Total revenues were SEK 32,477 million (2019: SEK 41,123 million). The operating profit was reported at SEK 4,606 million against 2019’s SEK 8,380 million, with an operating margin of 14.2% (2019: 20.4%). Europe represented the largest market area for the division, at 53% of total revenues, with North America second at 22%, followed by Asia (21%), South America (2%), Africa and the Middle East (1%) and Australia (1%).
Some 46% of the division’s revenues came from customers in the engineering segment, with 26% from automotive, 16% from aerospace and 9% from energy. 3% of revenues came from customers in other segments.
Sandvik Materials Technology
Despite the challenging year, progress was reported to have been made on Sandvik Material Technology’s strategic journey. Mitigations were introduced to enable favourable margins despite a noted drop in orders, where the oil & gas and aerospace segments were hit especially hard.
Total revenues in 2020 were reported at SEK 13,598 million, down from SEK 15,279 million in 2019. Operating profit was reported at SEK 492 million (2019: SEK 1,444 million), with an operating margin of 3.6% (2019: 9.4%).
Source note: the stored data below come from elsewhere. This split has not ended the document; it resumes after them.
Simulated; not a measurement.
{"formula": "LaMg5Ni", "space_group": "Cmcm", "property": "optical response and colour of a metal", "method": {"name": "r²SCAN", "program": "dft", "known_error": "In our tests on 21 metals, its reflectance near 633 nm missed the measured one by 4 percentage points in the median, but by 19 to 28 in copper, TiN and AuAl₂, and in an earlier test by 38 in VN."}, "notes": ["The spectrum is that of independent particles, without local fields or spin–orbit coupling. The free electrons' damping isn't calculated, but taken as 0.1 eV. The transitions between bands are smeared by 0.1 eV, and their lifetimes, which would smooth peaks and dips, are left out.", "A reflectance is a flat surface's at normal incidence, and the colour is that of its mirror reflection in daylight. They and ε are means over polarisations. The film is free-standing and has that mean ε, and the sunlight is AM1.5G. The sphere is far smaller than the wavelength, and a value for a range is a mean over photon energy.", "r²SCAN misplaces the f levels of La, so the transitions from or to them are unreliable.", "The lowest plasmon is taken as the first energy at which ε₁ rises through zero with an ε₂ under 2, or under 5 if that zero is sharp. The strongest peak of energy loss can lie far higher. Over 8 eV ε₁ often grazes zero, so the plasmon can be many eV wide, and another zero could have counted. Its energy hasn't been tested against measurement."], "structure": {"cell": {"a": 4.626, "b": 9.94, "c": 13.598}, "sites": [["La", "4c", 0, 0.1087, 0.25], ["Mg", "4a", 0, 0, 0], ["Mg", "8f", 0, 0.2871, 0.5758], ["Mg", "8f", 0, 0.4059, 0.1392], ["Ni", "4c", 0, 0.8428, 0.25]], "relaxed_in": "r²SCAN", "starting_structure": "a guess, made by putting other elements into another crystal's structure, and relaxing or resizing it with learned potentials"}, "values": {"unscreened_plasma_energy_of_free_electrons_eV": 2.92, "least_unscreened_plasma_energy_over_polarisations_eV": 1.91, "polarisation_of_plasmon_and_onset": "along a", "lowest_plasmon_eV": 11.39, "interband_onset_eV": null, "reflectance_percent": {"450 nm": 66, "550 nm": 65, "633 nm": 66, "650 nm": 66}, "permittivity_at_633_nm": {"ε1": -11, "ε2": 22}, "interband_ε2": {"0.5 eV": 82, "0.75 eV": 75, "1 eV": 47, "1.25 eV": 45, "1.5 eV": 34, "2 eV": 21, "3 eV": 10, "5 eV": 3.0}, "plasmonic_quality_−ε1/ε2_at_633_nm": 0.5, "colour_CIELAB": {"L*": 85, "a*": 0, "b*": -1, "C*": 1}, "sunlight_absorbed_by_an_opaque_piece_percent": 32, "daylight_through_a_10_nm_film_percent": 21, "width_of_hyperbolic_range_eV": 0.0, "absorption_of_a_small_sphere_in_water_um2_per_um3": {"400 to 700 nm": 16, "700 to 1350 nm": 3.7}, "mean_interband_ε2_from_800_to_2500_nm": 56}, "ground_state": {"method": "r²SCAN", "program": "dft", "energy_above_hull_meV_per_atom": 7, "magnetic_order": "none"}, "notes_on_the_results": {"notes": ["The free electrons' plasma energy is 2.92 eV (4.0 along a, 1.9 along b and 2.5 along c). The plasmon is given for light polarised along a, where the crystal conducts best. With the transitions between bands, the lowest plasmon lies at 11.39 eV, where that polarisation's ε₁ rises through zero and ε₂, with the free electrons' part, is 0.31.", "For light polarised along a, the ε₂ of the transitions between bands is already over 1 at 0.3 eV, the lowest energy that is looked at, so no onset is given. A clear window, in which it stays under 1 just above the plasmon, is looked for only where the plasmon lies under 5 eV.", "At 633 nm, depending on the polarisation, it reflects 63% along a, 69% along b and 65% along c, a contrast of 6 points.", "The absorption of a small sphere of it in water has no strong, clear peak between 0.5 and 5 eV, but rises to 165 μm² per μm³ by 5 eV. The sphere's plasmon needs ε₁ near −3.5 and a small ε₂.", "From 0.3 eV, the lowest energy that is looked at, to 1.20 eV, ε₁ is negative for one polarisation and positive for another. But to count as hyperbolic it has to be larger in size than ε₂ in both, and no such range is 0.05 eV wide. Within that stretch it comes nearest at 0.42 eV, where ε is −52 + 109i along a, 48 + 100i along b and 11 + 79i along c."]}, "run_times": {"this_property": ["r²SCAN single point with independent-particle optics (14 atoms, 240 k-points, 120-point k-mesh for the optics, 202 bands, k·p interpolation between the k-points): 67 s on 16 vCPUs (AMD EPYC)."]}}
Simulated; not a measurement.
{"formula": "YCd4O(BO3)3", "space_group": "Cm", "property": "relaxed structure and ground state", "method": {"name": "revPBE", "program": "dft", "in_general": "The crystal is relaxed with density functional theory in a plane-wave PAW code, using revPBE, a GGA functional, with spin. DFT starts from a learned potential's guess (PET-MAD or PET-OMat) where that lies near the starting structure, and from the starting structure too where the guess goes far. A few collinear magnetic orders are tried wherever a moment survives, and the relaxation keeps the starting symmetry unless such an order lowers it. All this is at 0 K, for perfectly ordered crystals, without zero-point energy, spin–orbit coupling, a Hubbard U or long-range dispersion forces."}, "structure": {"cell": {"a": 8.091, "b": 16.105, "c": 3.556, "beta": 100.56}, "sites": [["Y", "2a", 0.0039, 0, 0.0051], ["Cd", "4b", 0.1435, 0.3883, 0.3285], ["Cd", "4b", 0.2647, 0.1828, 0.6417], ["B", "2a", 0.3705, 0, 0.7036], ["B", "4b", 0.45, 0.3031, 0.0834], ["O", "2a", 0.1964, 0, 0.6006], ["O", "2a", 0.8294, 0, 0.4277], ["O", "4b", 0.0847, 0.1417, 0.0833], ["O", "4b", 0.2904, 0.3234, 0.8843], ["O", "4b", 0.4567, 0.0752, 0.7551], ["O", "4b", 0.4721, 0.2299, 0.29]], "relaxed_in": "revPBE", "starting_structure": "a measured one from the Crystallography Open Database", "before_relaxation": {"space_group": "Cm", "cell": {"a": 7.963, "b": 15.793, "c": 3.471, "beta": 100.09}, "sites": [["Y", "2a", 0, 0, 0], ["Cd", "4b", 0.1462, 0.388, 0.3361], ["Cd", "4b", 0.2625, 0.1785, 0.6401], ["B", "2a", 0.374, 0, 0.7052], ["B", "4b", 0.449, 0.302, 0.0752], ["O", "2a", 0.2026, 0, 0.5902], ["O", "2a", 0.8226, 0, 0.4242], ["O", "4b", 0.0844, 0.1422, 0.0782], ["O", "4b", 0.2881, 0.3209, 0.8862], ["O", "4b", 0.4615, 0.0763, 0.7642], ["O", "4b", 0.4723, 0.2302, 0.3012]]}}, "values": {"volume_Å3_per_atom": 12.65, "density_g_per_cm3": 5.33, "formation_energy_eV_per_atom": -1.893, "band_gap_eV": 1.98, "least_direct_gap_eV": 2.08, "magnetic_order": "none"}, "measured": ["Measured at an unlisted temperature: a = 7.963 Å, b = 15.793 Å, c = 3.471 Å and β = 100.09° (Zou et al., Journal of Materials Chemistry, 2012; COD 7208620). The relaxed volume is 6.0% larger. In the measured cell, the relaxed fractional coordinates put every atom within 0.08 Å of its measured place."], "notes_on_the_results": {"notes": ["Relaxed YCd₄O(BO₃)₃: space group Cm, 18 atoms in the primitive cell, 12.65 Å³ per atom, 5.33 g/cm³", "Neighbours: Y has 6 O at 2.24 to 2.39 Å [YO₆ octahedron, angles 77 to 104°]. Cd1 has 6 O at 2.33 to 2.40 Å [CdO₆ octahedron, angles 79 to 103°]. Cd2 has 7 O at 2.31 to 2.84 Å [1 more O at 2.99 Å]. B1 and B2 have 3 O at 1.38 to 1.41 Å. O1 has 1 B at 1.39 Å and 2 Y at 2.31 and 2.39 Å. O2 has 2 Y at 2.24 and 2.27 Å and 2 Cd at 2.33 Å. O3 has 1 B at 1.41 Å, 2 Cd at 2.33 and 2.42 Å and 1 Y at 2.38 Å. O4 and O5 have 1 B at 1.39 Å and 3 Cd at 2.31 to 2.42 Å. O6 has 1 B at 1.38 Å and 4 Cd (2 at 2.34 to 2.39 and 2 at 2.70 to 2.84 Å). The shortest Cd–B distance is 2.76 Å, Y–Y 3.56 Å, Cd–Cd 3.56 Å and Y–Cd 3.78 Å.", "Formation energy: −1.893 eV per atom, from hcp Y (space group P6_3/mmc), hcp Cd (space group P6_3/mmc), α-rhombohedral B (space group R-3m) and O₂ molecules.", "Magnetism: no moments survive from a start with parallel spins.", "Band gap (revPBE): 1.98 eV, indirect, from the zone-boundary point k = (0, 1, 0) to Γ. The least direct gap is 2.08 eV, at Γ. Here k is in the reciprocal axes of the conventional cell."]}, "run_times": {"this_calculation": ["revPBE single point, 2 runs (18 atoms): 24 s (48 k-points, spin-polarised) and 32 s (192 k-points) on 4 vCPUs (Intel Xeon).", "revPBE relaxation (18 atoms, 48 k-points, 8 steps): 25 s on 4 vCPUs (Intel Xeon).", "revPBE single point with band energies (18 atoms, 48 k-points, bands at 94 k-points): 32 s on 16 vCPUs (Intel Xeon).", "revPBE single point with band energies, 2 runs (18 atoms, 48 k-points): 11 s (bands at 20 k-points) and 18 s (bands at 15 k-points) on 4 vCPUs (Intel Xeon).", "Together these used 16 vCPU-minutes."]}}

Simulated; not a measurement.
{"formula": "CsMnNpCl6", "space_group": "Imma", "property": "electric field gradients and quadrupole couplings", "method": {"name": "r²SCAN+U (U = 1.7 eV on Mn and 1 eV on Np)", "program": "dft", "known_error": "In our tests on 74 crystals, none a known magnet or with a U, 83 quadrupole couplings lay typically 10% from the measured ones, but small ones can be far off, and in four salts with nearly degenerate d orbitals Fe's Mössbauer splittings were mostly 1.6 to 3 times too large."}, "notes": ["The gradients are for atoms at rest. Vzz is the tensor's principal value of largest size. A coupling is the size of eQVzz/h, for the isotope's tabulated quadrupole moment Q (Stone, IAEA, INDC(NDS)-0833, 2021). A site's number counts its element's sites in the structure's order.", "Spin–orbit coupling is left out, which can move the gradients at and beside Np. In our tests it moved some heavy elements' by next to nothing, and Bi's in Bi₂Se₃ by over half.", "The gradients are those of the magnetic state, whose order, uneven filling of the orbitals or slight distortion can give a site a gradient or an asymmetry that the structure's symmetry forbids. Where it makes a site's atoms differ, the largest is given. An NQR line leaves out the hyperfine field of that order, which would split it.", "The remaining notes are on the crystal's structure and ground state.", "The ground state's moments on neptunium are the spins alone, without the orbital moments that spin–orbit coupling brings. The real moments on neptunium, and their order, may be quite different, or they may vanish.", "In our tests on five chlorides and bromides, the gap in r²SCAN with a U was up to 1.5 eV too narrow.", "With spin–orbit coupling a gap in r²SCAN+U is usually too narrow, so it needn't be nearer the real one than the gap without.", "r²SCAN+U can choose the wrong magnetic order, or give one to a crystal that really has none."], "caution": "Some of these results are doubtful; see the notes after them.", "values": {"sites": {"Cs": {"Vzz_1e21_V_per_m2": 3.24, "asymmetry": 0.95, "isotope": "133Cs", "quadrupole_coupling_size_MHz": 0.268, "highest_NQR_line_MHz": 0.052}, "Mn": {"Vzz_1e21_V_per_m2": -3.63, "asymmetry": 0.01, "isotope": "55Mn", "quadrupole_coupling_size_MHz": 29.0, "highest_NQR_line_MHz": 8.69}, "Np": {"Vzz_1e21_V_per_m2": null}, "Cl1": {"Vzz_1e21_V_per_m2": 10.1, "asymmetry": 0.35, "Vzz_axis": "along a", "isotope": "35Cl", "quadrupole_coupling_size_MHz": 19.9, "highest_NQR_line_MHz": 10.2}, "Cl2": {"Vzz_1e21_V_per_m2": 3.93, "asymmetry": 0.48, "Vzz_axis": "along b", "isotope": "35Cl", "quadrupole_coupling_size_MHz": 7.77, "highest_NQR_line_MHz": 4.03}, "Cl3": {"Vzz_1e21_V_per_m2": 5.53, "asymmetry": 0.49, "Vzz_axis": "at 18° to its shortest bond (to Mn)", "isotope": "35Cl", "quadrupole_coupling_size_MHz": 10.9, "highest_NQR_line_MHz": 5.67}}}, "structure": {"cell": {"a": 9.446, "b": 10.004, "c": 13.713}, "sites": [["Cs", "4e", 0, 0.25, 0.5385], ["Mn", "4c", 0.25, 0.25, 0.25], ["Np", "4a", 0, 0, 0], ["Cl", "4e", 0, 0.25, 0.2885], ["Cl", "4e", 0, 0.25, 0.9106], ["Cl", "16j", 0.2253, 0.0668, 0.1175]], "relaxed_in": "r²SCAN+U (U = 1.7 eV on Mn and 1 eV on Np)", "starting_structure": "a calculated one from the Alexandria database"}, "ground_state": {"method": "r²SCAN+U", "program": "dft", "energy_above_hull_meV_per_atom": 92, "magnetic_order": "antiferromagnetic"}, "notes_on_the_results": {"notes": ["In 10²¹ V/m², Vzz comes out as −24.2 (asymmetry 0.42) at Np. That isn't given as a value, since the f shell may be partly filled, and this calculation can't be relied on for which of its orbitals are filled.", "By Löwdin's projections, Cl1's p orbital along the axis of Vzz holds 1.80 electrons, and the two across it 1.92 each on average; Cl2's p orbital along the axis of Vzz holds 1.75 electrons, and the two across it 1.85 each on average; Cl3's p orbital along the axis of Vzz holds 1.78 electrons, and the two across it 1.88 each on average. These counts move charge from anions to cations, so they compare only between sites with like neighbours, and to about 0.03 electron. In our tests an imbalance of under 0.2 electron followed the gradient poorly.", "Where the asymmetry is near 1, Vzz's sign and axis say little.", "The remaining notes are on the crystal's structure and ground state.", "The electrons with a U may settle in several states, and this is the lowest that a search found in this cell.", "The ground state's band edges weren't searched for again with spin–orbit coupling, so its gap with that may be too wide."]}, "run_times": {"this_property": ["r²SCAN+U single point with electric field gradients (36 atoms, 36 k-points, spin-polarised): 2.5 min on 16 vCPUs (AMD EPYC).", "r²SCAN+U single point (36 atoms, 36 k-points, spin-polarised): 7.3 min on 16 vCPUs (Intel Xeon).", "Together these used 2.6 vCPU-hours."]}}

By market area, the majority of the division’s revenues came from Europe at 48%, followed by North America at 39%, Asia (17%), Africa/Middle East (3%) and South America (2%).
By customer segment, 44% of the division’s revenues came from customers in energy, 20% engineering, 12% consumer and electronics, 6% chemicals, 5% automotive, 3% from both construction and aerospace, and 5% from other market segments.